On Friday, 18 May 2012 at 07:52:57 UTC, Mehrdad wrote:
On Thursday, 17 May 2012 at 14:02:09 UTC, Steven Schveighoffer
wrote:
2. I realized, buffering input stream of type T is actually an
input range of type T[].
The trouble is, why a slice? Why not an std.array.Array? Why
not some other data source?
(Check/egg problem....)
Another problem I've noticed is the following:
Say you're tokenizing some input range, and it happens to just
be a huge, gigantic string.
It *should* be possible to turn it into tokens with slices
referring to the ORIGINAL string, which is VERY efficient
because it doesn't require *any* heap allocations whatsoever.

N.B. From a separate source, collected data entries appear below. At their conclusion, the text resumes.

CuTiPS5 [P-1], (010) surface by r2SCAN meta-GGA => ionization potential (IP) 6.0 eV
LaNb2O6 [C2/m] by G0W0@r2SCAN => band narrowing at EF from r2SCAN to G0W0 -8 %, occupied band width W_occ (G0W0 starting from r²SCAN) 0.95 eV, G0W0 quasiparticle weight at the Fermi level (r2SCAN starting point) 0.60
O2PbSr [C2/c] by r2SCAN0 => net spin moment 0.0 μ_B/atom
Zn3Ni4Sb2O12 [C2/c], (100) surface by r2SCAN+U => specific surface energy 1.4 J/m²
Ru2Si2Th [I4/mmm] by r2SCAN meta-GGA => net spin moment 0.0 μ_B/atom
Cu3Au-type Pt3V, (1 1 0) facet by r2SCAN meta-GGA => specific surface energy 2.3 J/m²
AsGaInP [R3m] by HSE06+D3 => ΔEf -0.3 eV/atom
GeInSe [R-3m], scheme: MBD-FI, parts: layers by HSE06+MBD-FI (on r2SCAN+rVV10's structures) => E_exf (HSE06+MBD-FI) 11.8 meV/Å²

(You just tokenize with opApply() as you go, without every
requiring a heap allocation...)
However, this is *only* possible if you don't use the concept
of an input range!
Since you can't slice an input range, you'd be forced to use
the front() and popFront() properties. But, as soon as you do
that, you're gonna have to store the data somewhere... so your
next-best option is to append it to some new gigantic array
(instead of a bunch of small arrays, which require a lot of
heap allocations), but even then, it's not as efficient as
possible, because there's O(n) extra memory involved -- which
defeats the whole purpose of working on small chunks at a time
with no heap allocations.
(If you're going to do that, after all, you might as well read
the entire thing into a giant string at the beginning, and work
with an array anyway, discarding the whole idea of a range
while doing your tokenization.)
Any ideas on how to solve this problem?
Provide slicing if underlying data source is compatible.
I have the same need in my DCT, and so far I went with a custom
implementation (not on Github yet), but plan to reuse std.io as
soon as it will be more or less stable and usable.